With Bitcoin, the only thing you need to trust is that others will act in their own self-interest.
The miners' profit-maximizing equation is to be as big as possible without threatening the network. In this framework, a miner should compete as hard as possible up until the point that they outpace other miners beyond a reasonable degree. How do we define reasonable? It's not entirely clear, but if we look at the episode when the Ghash mining pool came under fire for growing too large, that number is somewhere between 25%-45% of network hashing power.
Does it matter that a miner might find this unfair that their growth is effectively capped relative to their peers? Not really, because it provides a clear guideline for maximizing benefits. It's just the game they play. Decentralization is baked into the profit equation, and so players can be trusted over the long term to act in a method that is consistent with decentralization. A good example of this happening in the real world is when BitFury publicly announced that they would be both running their new hardware and selling it to their competitors in order to respect the essential functions of the network as a trustworthy ledger with no trusted third parties.
Bitcoin will always be a direct democracy, and a really good one.
Even though it's not always evident nor clear, the process in place is that developers "suggest," miners "choose," and bitcoin owners "vote." Developers have influence but no control, miners have control but no power, and users have power but no control.
In this, a virtuous cycle of decisions, however slow and contentious, leads to a stronger and more valuable Bitcoin.
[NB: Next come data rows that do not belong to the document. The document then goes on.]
Relaxed structures: P63/mmc Nb2GaC(0001) on P63mc GaN(10-10)

2 cells of Nb2GaC(0001) on 1 of GaN(10-10), with [11-20] along [1-210]; the film is strained by +1.8% and −4.3% in the plane and +1.2% along its normal. The learned potential PET-MAD placed the film on the substrate, for up to three pairs of terminations. DFT then relaxed up to 6 Å on each side of the interface, with the rest of the substrate held and the rest of the film rigid, and the same atoms of each slab alone.

The interface (4 C, 18 Ga, 14 N and 8 Nb atoms), relaxed in r2SCAN+rVV10:
44
Lattice="3.1824 0 0 0 5.1828 0 0 0 44.8" pbc="T T F"
N 0.001 3.224 6.883
Ga 3.181 5.015 7.146
Ga 1.593 2.605 7.687
N 1.591 0.658 7.761
N 1.592 3.223 9.607
Ga 1.59 5.163 9.661
N 3.181 0.646 10.525
Ga 0.001 2.606 10.515
Ga 0 0 12.364
N 0 3.23 12.364
N 1.591 0.639 13.282
Ga 1.591 2.591 13.282
Ga 1.591 0 15.12
N 1.591 3.23 15.12
N 0 0.639 16.038
Ga 0 2.591 16.038
Ga 0 0 17.876
N 0 3.23 17.876
N 1.591 0.639 18.794
Ga 1.591 2.591 18.794
N 1.591 3.23 20.631
Ga 1.591 5.181 20.629
N 0 0.639 21.543
Ga 0 2.583 21.538
Ga 0 0.004 23.384
N 0 3.246 23.37
N 1.591 0.646 24.272
Ga 1.591 2.638 24.339
Nb 1.591 0.646 26.359
Nb 0 3.281 26.611
C 0 1.502 27.684
C 1.591 4.147 27.767
Nb 1.591 2.356 28.962
Nb 0 4.979 28.963
Ga 1.59 0.608 31.154
Ga 3.182 3.199 31.154
Nb 1.593 2.366 33.336
Nb 0.001 4.957 33.336
C 0 1.518 34.584
C 1.591 4.11 34.584
Nb 1.594 0.671 35.824
Nb 0.002 3.262 35.824
Ga 1.595 2.414 37.949
Ga 0.004 5.006 37.949

The strained slab of P63/mmc Nb2GaC(0001) alone (4 C, 4 Ga and 8 Nb atoms), relaxed in r2SCAN+rVV10:
16
Lattice="3.1824 0 0 0 5.1828 0 0 0 25.6" pbc="T T F"
Nb 1.585 0.701 7.061
Nb 3.176 3.292 7.06
C 3.176 1.531 8.246
C 1.585 4.122 8.245
Nb 1.585 2.366 9.513
Nb 3.176 4.958 9.513
Ga 1.584 0.603 11.706
Ga 3.175 3.195 11.706
Nb 1.586 2.361 13.888
Nb 3.178 4.953 13.888
C 3.176 1.514 15.137
C 1.585 4.105 15.137
Nb 1.587 0.666 16.376
Nb 3.179 3.258 16.376
Ga 1.589 2.41 18.502
Ga 3.18 5.001 18.502

Relaxed point defects in AgCd2GaS4 (I-42m)

Each is one defect in a periodic cell, named by the atoms that it adds and removes. Nearby atoms may have rearranged, and its site needn't be the most stable one. Unless it was free, the lattice is the bulk crystal's, which may come from another functional.

Ga in place of one S atom (Ag6Cd12Ga7S23, charge +1), relaxed in r2SCAN:
48
Lattice="2.9138 -8.7413 -5.5187 2.9138 8.7413 -5.5187 8.7413 -2.9138 5.5187" pbc="T T T"
Cd 5.778 -2.834 -8.279
S 7.136 -4.432 -6.863
S 10.255 -1.388 -6.92
S 4.437 -1.318 -6.755
S 4.451 4.405 -6.809
Ga 7.397 1.283 -6.633
Ga 5.851 -5.828 -5.621
Ag 8.685 -2.893 -5.524
Ga 5.817 5.764 -5.544
Ag 2.922 8.627 -5.472
Ga 5.642 0.133 -5.401
S 7.333 -7.122 -4.476
S 4.581 -4.469 -4.27
S 10.309 -4.445 -4.301
S 12.931 -1.396 -4.291
S 7.098 -1.327 -4.266
S 10.246 1.214 -4.294
S 7.131 4.309 -4.332
S 4.569 7.139 -4.202
S 4.257 1.313 -4.051
Cd 2.67 -5.518 -3.166
Cd 6.021 -8.587 -2.965
Cd 8.774 -5.825 -2.842
Cd 11.566 2.829 -2.779
Cd 8.692 5.719 -2.824
Cd 11.61 -2.953 -2.727
Cd 5.852 -2.882 -2.744
Cd 8.672 -0.112 -2.737
Cd 5.744 2.848 -2.719
Cd 2.737 -0.092 -2.633
S 10.037 -7.424 -1.312
S 7.465 -4.242 -1.344
S 4.223 -1.633 -1.277
S 10.085 -1.579 -1.253
S 7.427 1.579 -1.328
S 10.077 4.232 -1.306
S 1.476 1.584 -1.224
Ga 8.691 -8.82 -0.124
Ag 5.945 -0.116 -0.118
Ag 11.642 -5.877 -0.01
Ga 8.771 -2.941 0.013
Ga 8.728 2.915 -0.014
Ag 6.036 -5.744 0.089
Ag 11.604 -0.003 0.077
S 10.034 -4.351 1.293
S 7.395 -1.651 1.291
S 10.05 1.61 1.301
Cd 8.719 -0.011 2.726

Ga in place of one S atom (Ag6Cd12Ga7S23, charge +3), relaxed in r2SCAN:
48

Al -7.754 5.693 0.76
Al -13.648 5.822 0.802
Ru -6.357 8.149 0.793
Al -1.755 1.693 0.93
Ru -3.263 3.815 0.917
Al -4.857 6.112 0.881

It's a direct democracy in which everybody is a one-issue voter, and it's an issue that they all want resolved to the same ends.
2MB is not sufficient, but it's a good first step. Unlimited block size is the end game with the best outcomes.
At least, that is the author's opinion. In reality we're going through the tiered process of suggestion, choice, and voting that will likely lead to this outcome. Already, users are beginning to vote with their feet, selling their bitcoin holdings and moving a step closer to alt-coin alternatives. They are just dipping a toe at the moment, but it's a clear warning shot to the developers to suggest something different. Specifically, the market wants larger blocks - rather, it wants the availability of larger blocks. Miners will always have the choice to cap their blocks where they see fit, balancing the availability of transaction capacity with their own economic constraints, not an artificial constraint such as the hard block size cap.
And if the market wants more transactions, then it will demand operational efficacy from its miners in turn.
A free market in Bitcoin is essential to its success. All currency attributes should be unbounded except for the supply limit.
Even if Bitcoin enters a phase of centrally planned price fixing, it cannot escape the free market of blockchain-based competitors known as alt-coins. As such, it must compete and strive to be the best, lest it should be overtaken.
But isn't the hard cap on block size in the same category as the hard cap on currency supply? On the surface it may seem this way, but they are very different. The block size cap is a functional limitation on Bitcoin designed to avoid certain types of DDOS attacks as a temporary measure. The currency cap is a featured limitation that makes bitcoin a better currency.
Paradoxically, a great currency is an endless list of superlatives: most divisible, easiest to recognize, most challenging to counterfeit, easiest to send, cheapest to store, hardest to steal, etc.; with one drop of discipline: a stable supply.
We need to maintain (or aim for establishing) "cheapest to send," "most reliable to settle," and "greatest transaction volume capability" among that list of superlatives. The market demands it, and the market always wins in the end.